2021 Outstanding Graduating Student and Usamah Ansari Top Student Awards

June 24, 2021

The Department of Sociology and Anthropology is pleased to announce that the winner of the Outstanding Graduating Student Award and the Usamah Ansari Top Student Award for 2021 is Benjamin Connor!

Benjamin Connor

I am very honoured to receive these awards. I feel very fortunate that I had the opportunity to study under the talented faculty and alongside my classmates within this department. I would like to recognize all of those who encouraged, supported, and helped me throughout my undergraduate journey. First, I would like to thank Dr. Cindy Patton. Not only did she teach me the skills to read, discuss, and explain theory, which has radically altered my perception of the world, but she also invested a lot of her own time in my success through answering my endless questions, teaching me how to hone and improve my writing and editing skills, and supervising my honours thesis despite being on sabbatical; all of these actions inspired me to create more complex scholarship, and pursue graduate studies. Additionally, I would like to thank Dr. Lindsey Freeman and Dr. June Scudeler for their support in my graduate endeavors; Dr. Dany Lacombe for providing me valuable feedback and support with my honours thesis; and Terrence Yang for all of his patience with many enrollment requests. Finally, I would like to thank my family and friends (notably Sam Wong for always being available to discuss new theories and my work) for all of their continued support. I would not have been able to receive these awards without the support of all of these individuals.
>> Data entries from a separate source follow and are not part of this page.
DFT results

crystal	case	functional	remark	D(0 K) [eV]
gas-phase dissociation IrMe(CO)⁻ → IrMe⁻ + CO	-	ωB97M-V//ωB97X-D3(BJ)	not checked against measurements; includes a large, rough spin-orbit shift	3.15
reaction IrBr₄⁺(g) → IrBr₃(g) + Br⁺(g)	-	ωB97M-V//ωB97X-D3(BJ)	not checked against measurements	4.48
gas-phase dissociation TaMeCl4⁻ → TaCl4⁻ + CH3	-	ωB97M-V//ωB97X-D3(BJ)	not checked against measurements; a ground state's spin is unsure	2.69
gas-phase dissociation La(iPrCp)3⁻ (rearranged) → La(iPrCp)2 + iPrCp⁻	-	ωB97M-V//ωB97X-D3(BJ)	not checked against measurements	3.03
the gas-phase dissociation TiCl4(OMe2)⁺ → TiCl3(OMe2) + Cl⁺	-	ωB97M-V//ωB97X-D3(BJ)	not checked against measurements	6.12
gas-phase dissociation HiPr-fmd⁺ → (CH3)2CHNCHNH⁺ (rearranged) + iPr	parent molecule: N,N'-diisopropylformamidine	ωB97M-V//ωB97X-D3(BJ)	not checked against measurements	1.34
gas-phase reaction HfCl₃I⁻ → HfCl₂I + Cl⁻	-	ωB97M-V//ωB97X-D3(BJ)	not checked against measurements	2.97
gas-phase dissociation As(CF3)2⁺ (rearranged) → As(CF3)⁺ (rearranged) + CF3	-	ωB97M-V//ωB97X-D3(BJ)	not checked against measurements	2.15
gas-phase dissociation C5F12⁻ (much stretched) → CF3CF2CF2CF2CF2 + F⁻	parent molecule: perfluoropentane	ωB97M-V//ωB97X-D3(BJ)	not checked against measurements	2.14
gas-phase dissociation Zn(OiPr)⁺ → Zn + OiPr⁺ (rearranged)	-	ωB97M-V//ωB97X-D3(BJ)	not checked against measurements; the ion is at best metastable	-1.31
reaction HfCl₂(NH₂)₂⁺(g) → HfCl(NH₂)₂(g) + Cl⁺(g)	-	ωB97M-V//ωB97X-D3(BJ)	not checked against measurements	9.16
the gas-phase dissociation AlHFCl⁻ → AlHF⁻ + Cl	-	ωB97M-V//ωB97X-D3(BJ)	not checked against measurements	4.40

A key moment during my undergraduate journey was my introduction to the theories of Jean-François Lyotard, which provided me a framework that could make sense of conflicts that extended amongst a plurality of discursive genres. Using this framework, I have researched and written about contentious issues such as the Canadian state’s reconciliation effort, the call to remove the statues of key residential school architects, and the representation of the Wet’suwet’en land defenders in the media. These projects taught me how to unravel complex colonial issues, which resulted in me understanding how interconnected discursive networks function both against and with each other in order to maintain the “legitimacy” of settler colonial violence. More importantly, these projects taught me how to continually questions whether my own scholarship is part of or contributing to these very networks. As I move forward with my graduate studies, I am looking forward to applying and building upon what I have learned from my time with this department in both my personal life and future scholarship.